-- Your instructions --
Give back the entries exactly, ending with the "We ran DFT (r2SCAN) on FeTeS" line.

======== Dataset extract ========

We ran DFT (r2SCAN) on As1 Ge2 Rh3 Sc3 (space group No. 189) and found that its nearest-neighbour bond length d(Rh–As) is 2.53 Å, its nearest-neighbour bond length d(Rh–Ge) is 2.55 Å and its nearest-neighbour bond length d(Sc–As) is 2.78 Å.
We ran DFT (r2SCAN) on Ta1 Ti2 Zn1 (space group No. 123) and found that its nearest-neighbour bond length d(Ti–Zn) is 2.78 Å and its nearest-neighbour bond length d(Ti–Ta) is 2.81 Å.
We ran r²SCAN+rVV10 on Bi4 Mg1 Rh2 (space group No. 166) and found that its nearest-neighbour bond length d(Mg–Rh) is 2.72 Å and its nearest-neighbour bond length d(Rh–Bi) is 2.80 Å.
We ran r²SCAN+rVV10 on Rb2LiLaCl6 (space group Fm-3m) and found that its nearest-neighbour bond length d(Li–Cl) is 2.51 Å, its nearest-neighbour bond length d(La–Cl) is 2.75 Å and its nearest-neighbour bond length d(Rb–Cl) is 3.72 Å.
When Ca2 Mg1 O6 Rh1 (space group No. 14) is calculated with DFT (r2SCAN), the nearest-neighbour bond length d(Rh–O) is 1.92 Å, the nearest-neighbour bond length d(Mg–O) is 2.03 Å and the nearest-neighbour bond length d(Ca–O) is 2.32 Å.
We ran r²SCAN+rVV10 on Ag2 I8 Te1 (space group No. 12) and found that its nearest-neighbour bond length d(Ag–I) is 2.76 Å, its first-neighbor distance r(I–I) is 2.76 Å and its nearest-neighbour bond length d(Te–I) is 2.94 Å.
We ran DFT (r2SCAN) on C1 La2 S1 (space group No. 166) and found that its nearest-neighbour bond length d(La–C) is 2.74 Å and its nearest-neighbour bond length d(La–S) is 3.02 Å.
We ran DFT (r2SCAN) on FeTeS (space group Pmn21) and found that its nearest-neighbour bond length d(Fe–S) is 2.32 Å and its nearest-neighbour bond length d(Fe–Te) is 2.48 Å.
When Ga1 Ti6 Zn1 (space group No. 200) is calculated with DFT (r2SCAN), the first-neighbor distance r(Ti–Ti) is 2.51 Å, the nearest-neighbour bond length d(Ti–Ga) is 2.82 Å and the nearest-neighbour bond length d(Ti–Zn) is 2.82 Å.
When Tl2PaSb2Se6 (space group C2/m) is calculated with r²SCAN+rVV10, the nearest-neighbour bond length d(Pa–Se) is 2.87 Å, the nearest-neighbour bond length d(Sb–Se) is 2.87 Å and the nearest-neighbour bond length d(Tl–Se) is 3.24 Å.
We ran DFT (r2SCAN) on Au1 Mn1 Pd1 Zn1 (space group No. 119) and found that its nearest-neighbour bond length d(Mn–Au) is 2.75 Å, its nearest-neighbour bond length d(Mn–Pd) is 2.75 Å and its nearest-neighbour bond length d(Pd–Zn) is 2.75 Å.
When Y2Cu2Ag (space group Cmmm) is calculated with DFT (r2SCAN), the first-neighbor distance r(Cu–Cu) is 2.43 Å, the nearest-neighbour bond length d(Cu–Ag) is 2.83 Å and the nearest-neighbour bond length d(Y–Cu) is 2.89 Å.
When YHfPd2 (space group P4/mmm) is calculated with DFT (r2SCAN), the nearest-neighbour bond length d(Hf–Pd) is 2.80 Å and the nearest-neighbour bond length d(Y–Pd) is 3.14 Å.
We ran DFT (r2SCAN) on Ca1 O8 Rh4 (space group No. 166) and found that its nearest-neighbour bond length d(Rh–O) is 1.98 Å and its nearest-neighbour bond length d(Ca–O) is 2.40 Å.
When Ca1 Mg1 Se2 (space group No. 63) is calculated with r²SCAN+rVV10, the nearest-neighbour bond length d(Mg–Se) is 2.53 Å and the nearest-neighbour bond length d(Ca–Se) is 2.82 Å.
We ran DFT (r2SCAN) on Ir3 Sc2 Si1 (space group No. 194) and found that its nearest-neighbour bond length d(Ir–Si) is 2.47 Å and its nearest-neighbour bond length d(Sc–Ir) is 2.81 Å.
When Al1 Fe1 Li1 Mo1 (space group No. 216) is calculated with DFT (r2SCAN), the nearest-neighbour bond length d(Li–Al) is 2.52 Å, the nearest-neighbour bond length d(Li–Mo) is 2.52 Å and the nearest-neighbour bond length d(Mo–Fe) is 2.52 Å.
When Ge1 Ni1 Pt1 (space group No. 129) is calculated with DFT (r2SCAN), the nearest-neighbour bond length d(Ni–Ge) is 2.37 Å and the nearest-neighbour bond length d(Pt–Ge) is 2.44 Å.
We ran r²SCAN+rVV10 on As2 Cs1 Li4 Rb1 (space group No. 25) and found that its nearest-neighbour bond length d(Li–As) is 2.59 Å, its nearest-neighbour bond length d(Rb–Li) is 3.46 Å and its nearest-neighbour bond length d(Cs–Li) is 3.47 Å.
We ran DFT (r2SCAN) on Pd1 Y3 (space group No. 63) and found that its nearest-neighbour bond length d(Y–Pd) is 2.88 Å.
When Ga2 I8 Rb1 (space group No. 12) is calculated with r²SCAN+rVV10, the nearest-neighbour bond length d(Ga–I) is 2.53 Å and the nearest-neighbour bond length d(Rb–I) is 3.71 Å.
We ran r²SCAN+U+rVV10 on Na3In3VCl8 (space group R-3m) and found that its nearest-neighbour bond length d(V–Cl) is 2.53 Å, its nearest-neighbour bond length d(Na–Cl) is 2.75 Å and its nearest-neighbour bond length d(In–Cl) is 3.15 Å.
We ran DFT (r2SCAN) on B2 Co1 Fe1 (space group No. 31) and found that its first-neighbor distance r(B–B) is 1.80 Å, its nearest-neighbour bond length d(Co–B) is 2.08 Å and its nearest-neighbour bond length d(Fe–B) is 2.14 Å.
We ran DFT (r2SCAN) on In3 Pt4 Sr2 Zn1 (space group No. 115) and found that its nearest-neighbour bond length d(Pt–In) is 2.63 Å, its nearest-neighbour bond length d(Pt–Zn) is 2.64 Å and its nearest-neighbour bond length d(Sr–Pt) is 3.44 Å.
When As3 Ca2 Pd3 (space group No. 71) is calculated with DFT (r2SCAN), the nearest-neighbour bond length d(Pd–As) is 2.42 Å, the first-neighbor distance r(As–As) is 2.47 Å, the nearest-neighbour bond length d(Ca–As) is 3.15 Å and the nearest-neighbour bond length d(Ca–Pd) is 3.15 Å.
When Au1 Cl6 Cs2 H1 (space group No. 139) is calculated with r²SCAN+rVV10, the nearest-neighbour bond length d(H–Cl) is 1.57 Å, the nearest-neighbour bond length d(Au–Cl) is 2.30 Å and the nearest-neighbour bond length d(Cs–Cl) is 3.62 Å.
We ran DFT (r2SCAN) on CeNpO2Te (space group I4mm) and found that its nearest-neighbour bond length d(Np–O) is 2.35 Å, its nearest-neighbour bond length d(Ce–O) is 2.36 Å and its nearest-neighbour bond length d(Np–Te) is 3.51 Å.
When Mg2 Rh1 Sc1 (space group No. 99) is calculated with DFT (r2SCAN), the nearest-neighbour bond length d(Sc–Rh) is 2.70 Å, the nearest-neighbour bond length d(Mg–Rh) is 2.75 Å and the first-neighbor distance r(Mg–Mg) is 3.13 Å.
We ran DFT (r2SCAN) on Ga3 Mg4 Pd2 (space group No. 12) and found that its nearest-neighbour bond length d(Pd–Ga) is 2.61 Å and its nearest-neighbour bond length d(Mg–Pd) is 2.68 Å.
When Fe1 Mn1 Nb4 O12 (space group No. 4) is calculated with r²SCAN+U, the nearest-neighbour bond length d(Nb–O) is 1.80 Å, the nearest-neighbour bond length d(Fe–O) is 2.09 Å and the nearest-neighbour bond length d(Mn–O) is 2.13 Å.
When V1 Zn8 Zr3 (space group No. 160) is calculated with DFT (r2SCAN), the first-neighbor distance r(Zn–Zn) is 2.55 Å, the nearest-neighbour bond length d(Zr–Zn) is 2.95 Å and the nearest-neighbour bond length d(V–Zn) is 2.98 Å.
When Ba3 Ni1 O9 Sb2 (space group No. 186) is calculated with r²SCAN+U, the nearest-neighbour bond length d(Sb–O) is 1.94 Å, the nearest-neighbour bond length d(Ni–O) is 2.04 Å and the nearest-neighbour bond length d(Ba–O) is 2.77 Å.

Calculated properties

| compound | symmetry | case | experimental value | functional | remark | result |
|---|---|---|---|---|---|---|
| MgSbF5 | P21/c | - | - | HSE06@PBE | - | theoretical smallest valence-to-conduction band gap at the same k-point 5.548 eV |
| Na2Li2OSe | R3m | - | - | SevenNet-0 (machine-learned potential) | - | volume per atom 17 Å³/atom |
| SiO2 | Pna21 | +1.5% biaxial strain in the (001) plane | unstrained SiO2 (P3221): volume = 12.56 Å³/atom (diffraction) | non-SCC DFTB (tight binding) | - | volume per atom 14 Å³/atom |
| GeSb2S4 | R-3m | - | - | DFT (LDA) | doubtful: it includes the strain energy of another functional's geometry | heat of formation -0.2 eV atom⁻¹ |
| rubidium iron molybdate (RbFeMo2O8) | P-3m1 | +3% uniaxial strain along [1-100] | - | PET-OMat-S (machine-learned potential) | - | volume per atom 18 Å³/atom |
| ordered In0.5Al0.5N | P3m1 | on the lattice of GaAlN2 | In0.5Al0.5N (alloy, wurtzite, P63mc): optical gap = 2.56 eV (film, sputtered on sapphire, degenerate n-type 10^20-10^21 cm-3, Burstein-Moss shifted) | GW (G₀W₀@PBE) | - | theoretical VBM–CBM gap 1.8 eV |
| NaMo6Se8 | R-3 | +2.4% biaxial strain in the (0001) plane | unstrained NaMo6Se8 (R-3): volume = 20.66 Å³/atom (300 K, diffraction) | GFN1-xTB (tight binding) | - | volume per atom 21 Å³/atom |
| silicon carbide (SiC) | P63/mmc | - | SiC (24-layer polytype, R3m): volume = 10.37 Å³/atom (diffraction) | GFN1-xTB (tight binding) | - | volume per atom 10 Å³/atom |
| Al2SnO5 | Cmcm | +1.6% biaxial strain in the (001) plane | - | MACE-MPA-0 (machine-learned potential) | - | volume per atom 11 Å³/atom |
| Pb5STe4 | I4/mmm | - | - | DFT (r2SCAN) | doubtful: it includes the strain energy of another functional's geometry | heat of formation -0.5 eV atom⁻¹ |
| defect chalcopyrite cadmium aluminum selenide | - | - | - | DFT-PBEsol | - | static relative permittivity 9 |
| LuIn3 | Pm-3m | - | - | PBE+SOC | - | mean density of states in a window of roughly ±0.2 eV centred on EF 0.429 states/eV per atom |
| AlBAs2 | - | 2D slab | - | DFT-PBEsol | - | ionisation energy 5.2 eV |
| K2As2SnS6 | P-3 | +1.5% uniaxial strain along [11-20], other dimensions held | - | DFT-PBEsol | - | strain-induced change in total energy 1.094 meV/atom; axial stress under uniaxial loading (tensile positive) 1.061 GPa |
| MgSn5O6 | Cm | at 3 GPa | - | PBE+D3(BJ) | doubtful | average high-frequency dielectric constant 8.649; directionally averaged long-wavelength refractive index 2.941 |
| tetragonal tungsten disilicide | - | -1.5% biaxial strain in the (100) plane | - | AM05 | - | mean density of states in a window of roughly ±0.2 eV centred on EF 0.086 states/eV per atom; strain-induced change in total energy 10.87 meV/atom; average in-plane stress (tensile positive) -8.877 GPa |
| NbVN2 | Pmma | - | - | DFT-PBE | - | heat of formation -1.1 eV atom⁻¹ |
| ordered BaAl2As0.5P1.5 | P21 | - | - | DFT-PBE | - | shortest As–neighbor distance in the first coordination shell 2.521 Å; longest As–X distance (X = first-shell neighbor) 2.566 Å |
| YTlO3 | R32 | - | - | MACE-MPA-0 (machine-learned potential) | without LO-TO splitting | highest optical phonon frequency at Γ 525 cm⁻¹ |
| ordered InP0.5As0.5 | Pmn21 | +1.5% shear strain between [010] and [001] | - | GLLB-SC | - | theoretical VBM–CBM gap 0.6 eV |
| TiCoNi2Al2 | Amm2 | +1.6% uniaxial strain along [010], other dimensions held | - | DFT-PBEsol | - | mean density of states in a window of roughly ±0.2 eV centred on EF 0.659 states/eV per atom; strain-induced change in total energy 2.822 meV/atom; axial stress under uniaxial loading (tensile positive) 4.772 GPa |
| Pb2Si6C7Ge | P3m1 | -1.2% biaxial strain in the (0001) plane | - | rev-vdW-DF2 | - | ε⊥ (normal to the (0001) plane) 0.170 % |
| molybdenum disulfide (MoS2) | - | 2D slab | - | DFT-PBEsol | - | theoretical VBM–CBM gap 1.8 eV |
| inverse spinel MgGa2O4 | Imma | - | - | PBE+D3(BJ) | doubtful | hole effective mass (harmonic mean over directions) 0.890 m₀ |
| dicobalt boride (Co2B) | I4/mcm | +3% biaxial strain in the (001) plane | unstrained Co2B (I4/mcm): volume = 8.85 Å³/atom (diffraction) | DFT (LDA) | - | volume per atom 8 Å³/atom |
| Li4CoZnIn2 | R3m | -0.8% biaxial strain in the (10-10) plane | - | DFT-PBEsol | - | lattice parameter c 21.57 Å; density 5.273 g/cm³; mean NN distance 2.623 Å; shortest In–neighbor distance in the first coordination shell 2.583 Å; longest In–X distance (X = first-shell neighbor) 3.219 Å; ε⊥ (normal to the (10-10) plane) 0.484 % |
| Hg2Sn2SeTe3 | P4/mmm | - | - | MACE-MPA-0 (machine-learned potential) | - | volume per atom 30 Å³/atom |
| RuCoNi2Si8 | P2/m | - | - | PET-OMat-S (machine-learned potential) | - | bulk modulus B0 160 GPa |
| Ba3ZrNb2O9 | P-3m1 | - | - | DFT (r2SCAN) | - | volume per atom 14 Å³/atom |
| RuNiSi4 | R-3m | - | - | DFT-PBE | - | volume per atom 14 Å³/atom |
| HfWV2O8 | Pmmm | - | - | DFT-PBE | - | mean density of states in a window of roughly ±0.4 eV centred on EF 0.503 states/eV per atom; DOS spin polarization near EF 79.51 %; largest on-site spin moment 1.711 μ_B |
| GeSiN2O | Cm | -1.5% biaxial strain in the (001) plane, other dimensions held | - | DFT-PBEsol | - | strain-induced change in total energy 5.330 meV/atom; average in-plane stress (tensile positive) -4.077 GPa |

Computed values

compound & symmetry & system & theory & remark & result & observed \\
\hline
amorphous SiO$_{2}$ with 4.1 OH per 100 Å² of surface & - & bis(tert-butylimido)bis(dimethylamido)molybdenum adsorbed on a full inhibitor layer of (dimethylamino)trimethylsilane (bound by SiMe3(NMe2) + H* → SiC3H9* + C2H7N; 2.8 per nm²), less one molecule per cell,, 1.45 nm² periodic slab model & transition-state theory on r2SCAN+rVV10 & not checked against measurements; one patch of a glass that a learned potential made; the slab has a lower form; with estimated vibrations & common logarithm of k$_{des}$ in s⁻¹ for the molecularly adsorbed species leaving intact at 150 °C 12.2 & - \\
B19 MoPt & - & lattice parameters b < a < c & PBEsol & - & cell length a 4.454 Å; lattice parameter b 2.719 Å; lattice parameter c 4.914 Å & a = 4.475, b = 2.729, c = 4.914 Å (on the paper's own axes) \\
AlI(ads) on Mo(321) & - & - & r2SCAN+rVV10//rev-vdW-DF2 & the same calculation in rev-vdW-DF2 missed its lab check & energy of adsorption (negative = exothermic) -4.69 eV; ΔE$_{f}$ (vs. Al(s), HI(g), H$_{2}$(g)) -3.83 eV & - \\
beta-silicon nitride & P6$_{3}$/m & rhenium dopant on a silicon site, overall spin moment 0 μB when the defect charge is -1, 1 μB when it is -2, metastable arrangement when it is -2 & DD-r2SCAN & one charge is never the lowest (negative U); such values missed their lab check & reorganization energy in charge state -1, from the optimized geometry of charge state -2 1.03 eV; HR factor, q = -1, starting at the q = -2 geometry 34; effective vibrational quantum ħΩ at charge -1 along the generalized coordinate Q between charge states -1 and -2 25 meV; reorganization energy in charge state -2, from the optimized geometry of charge state -1 0.83 eV; HR factor, q = -2, starting at the q = -1 geometry 29; effective vibrational quantum ħΩ at charge -2 along the generalized coordinate Q between charge states -1 and -2 23 meV & - \\
ligand-exchange intermediate for Nb(CH$_{3}$O)$_{5}$(g) + AlH$_{3}$(g) → NbH(CH$_{3}$O)$_{4}$(g) + AlH$_{2}$(CH$_{3}$O)(g) & - & spin singlet, original and newly formed bonds coexisting & ωB97X-D3(BJ) & - & entropy relative to the separated reactants at 298 K and 1 bar -169.2 J/(mol K); length of the additional Nb-Al bond between the two reactants 2.95 Å; Nb-Al MBO (additional reactant–reactant bond) 0.23; net Hirshfeld charge on the first reactant moiety 0.16 e & - \\
the gas-phase dissociative ionization e⁻ + GeMe2(tBu) → GeMe(tBu)⁺ + CH3 + 2 e⁻ & - & - & r2SCAN-D4//ωB97X-D3(BJ) & not checked against measurements & thermodynamic threshold energy at 0 K 9.34 eV & - \\
unsupported (111) nanosheet comprising 5 cationic layers of orthorhombic Pca21-Hf$_{0.5}$Zr$_{0.5}$O$_{2}$ & - & polar c axis, layer-by-layer Hf/Zr ordering, 2 adsorbed H$_{2}$O per face per 45 Å² surface unit cell & r2SCAN+rVV10 & not checked against measurements & average cation–OH bond length for 2-fold coordinated OH on the positive polar surface 2.13 Å; average QTAIM charge of OH with 2 cation neighbors at the surface with positive polarization charge -0.69 e & - \\
bare (001)-oriented monoclinic WO$_{3}$ surface & - & ordered monolayer of the sulfonic acid C10H5F17O3S (R-SO3H → RSO3* + H*, R = 1H,1H,2H,2H-perfluorodecyl, H* on a surface anion), 3.69 × 10¹⁴ molecules/cm², 2 per cell & optB88-vdW on rev-vdW-DF2 geometries & not checked against measurements; protons moved, so the layer isn't quite the equation's product & ΔE$_{rxn}$ per molecule (vs uncoated surface + gas, negative if favourable) -2.71 eV & - \\
Sc-substituted polar orthorhombic ZrO$_{2}$ with Sc on 6.25% of cation sites and 1.56% of the O sites vacant to compensate it & - & (001)-oriented film, ε = -3% (biaxial), one Zr$_{30}$Sc$_{2}$O$_{63}$ special quasirandom structure, monodomain, x1 along the long cell axis, x3 along P referenced to fluorite & LDA & not checked against measurements; functionals disagree widely & piezoelectric coefficient e$_{33}$ -0.56 C/m² & - \\
InGaZnO$_{4}$ with an amorphous structure & - & O atom (bonded to 1 In and 2 Ga; 3.65 Å from the defect) at an O vacancy holding one H (charge +1; as H on metal; the missing O was bonded to 1 In, 2 Ga and 1 Zn; nearest metals Ga at 1.9 Å, Zn at 2.1 Å, In at 2.3 Å, Ga at 2.5 Å and Ga at 2.9 Å) & r²SCAN & such values missed their lab check; a learned potential made the glass & ¹⁷O NMR quadrupolar coupling parameter C_Q 4.94 MHz; asymmetry parameter of the nuclear quadrupole interaction 0.47 & - \\
amorphous Al$_{2}$O$_{3}$ with 7.2 OH per 100 Å² of surface & - & tricarbonyl(cycloheptatriene)molybdenum adsorbed on a full inhibitor layer of bis(dimethylamino)dimethylsilane (bound by SiMe2(NMe2)2 + H* → SiC4H12N* + C2H7N; 1.8 per nm²), less one molecule per cell,, 1.11 nm² periodic slab model & rev-vdW-DF2//r2SCAN+rVV10 & not checked against measurements; includes a rearrangement of the surface; one patch of a glass that a learned potential made; the slab has a lower form & molecular adsorption energy, E(surface + molecule) − E(surface) − E(molecule) -0.87 eV & - \\
the gas-phase dissociative ionization e⁻ + GeH2Me → GeHMe⁺ + H + 2 e⁻ & - & - & r2SCAN-D4//ωB97X-D3(BJ) & not checked against measurements & thermodynamic threshold energy at 0 K 10.79 eV & - \\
DFT results

1. amorphous HfO2 with 6.7 OH per nm², reaction Hf(NMe2)4 → HfC8H24N4(H)* (in which the surface's O-H bond parts, with what it took from the surface in brackets; Hf(NMe2)4 = tetrakis(dimethylamido)hafnium) at a full inhibitor layer of butylamine (bound by BuNH2 + OH* → C4H10N* + H2O; 4.2 per nm²), 1.19 nm² cell, gas at 10 Pa: transition-state theory on HSE06-D3(BJ)//r²SCAN+rVV10 (remark: not checked against measurements; a product has no bond to the surface, and might desorb; an unconfirmed saddle; one patch of a glass that a learned potential made; the product can fall back, so it assumes a further step that takes 1 s; with estimated vibrations) log10(r_net / s⁻¹) per site at 150 °C, competing reactions neglected -26.0, log10(r_net / s⁻¹) per site at 250 °C, competing reactions neglected -25.0, log10(r_net / s⁻¹) per site at 350 °C, competing reactions neglected -24.3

========

-- Final answer --
We ran DFT (r2SCAN) on As1 Ge2 Rh3 Sc3 (space group No. 189) and found that its nearest-neighbour bond length d(Rh–As) is 2.53 Å, its nearest-neighbour bond length d(Rh–Ge) is 2.55 Å and its nearest-neighbour bond length d(Sc–As) is 2.78 Å.
We ran DFT (r2SCAN) on Ta1 Ti2 Zn1 (space group No. 123) and found that its nearest-neighbour bond length d(Ti–Zn) is 2.78 Å and its nearest-neighbour bond length d(Ti–Ta) is 2.81 Å.
We ran r²SCAN+rVV10 on Bi4 Mg1 Rh2 (space group No. 166) and found that its nearest-neighbour bond length d(Mg–Rh) is 2.72 Å and its nearest-neighbour bond length d(Rh–Bi) is 2.80 Å.
We ran r²SCAN+rVV10 on Rb2LiLaCl6 (space group Fm-3m) and found that its nearest-neighbour bond length d(Li–Cl) is 2.51 Å, its nearest-neighbour bond length d(La–Cl) is 2.75 Å and its nearest-neighbour bond length d(Rb–Cl) is 3.72 Å.
When Ca2 Mg1 O6 Rh1 (space group No. 14) is calculated with DFT (r2SCAN), the nearest-neighbour bond length d(Rh–O) is 1.92 Å, the nearest-neighbour bond length d(Mg–O) is 2.03 Å and the nearest-neighbour bond length d(Ca–O) is 2.32 Å.
We ran r²SCAN+rVV10 on Ag2 I8 Te1 (space group No. 12) and found that its nearest-neighbour bond length d(Ag–I) is 2.76 Å, its first-neighbor distance r(I–I) is 2.76 Å and its nearest-neighbour bond length d(Te–I) is 2.94 Å.
We ran DFT (r2SCAN) on C1 La2 S1 (space group No. 166) and found that its nearest-neighbour bond length d(La–C) is 2.74 Å and its nearest-neighbour bond length d(La–S) is 3.02 Å.
We ran DFT (r2SCAN) on FeTeS (space group Pmn21) and found that its nearest-neighbour bond length d(Fe–S) is 2.32 Å and its nearest-neighbour bond length d(Fe–Te) is 2.48 Å.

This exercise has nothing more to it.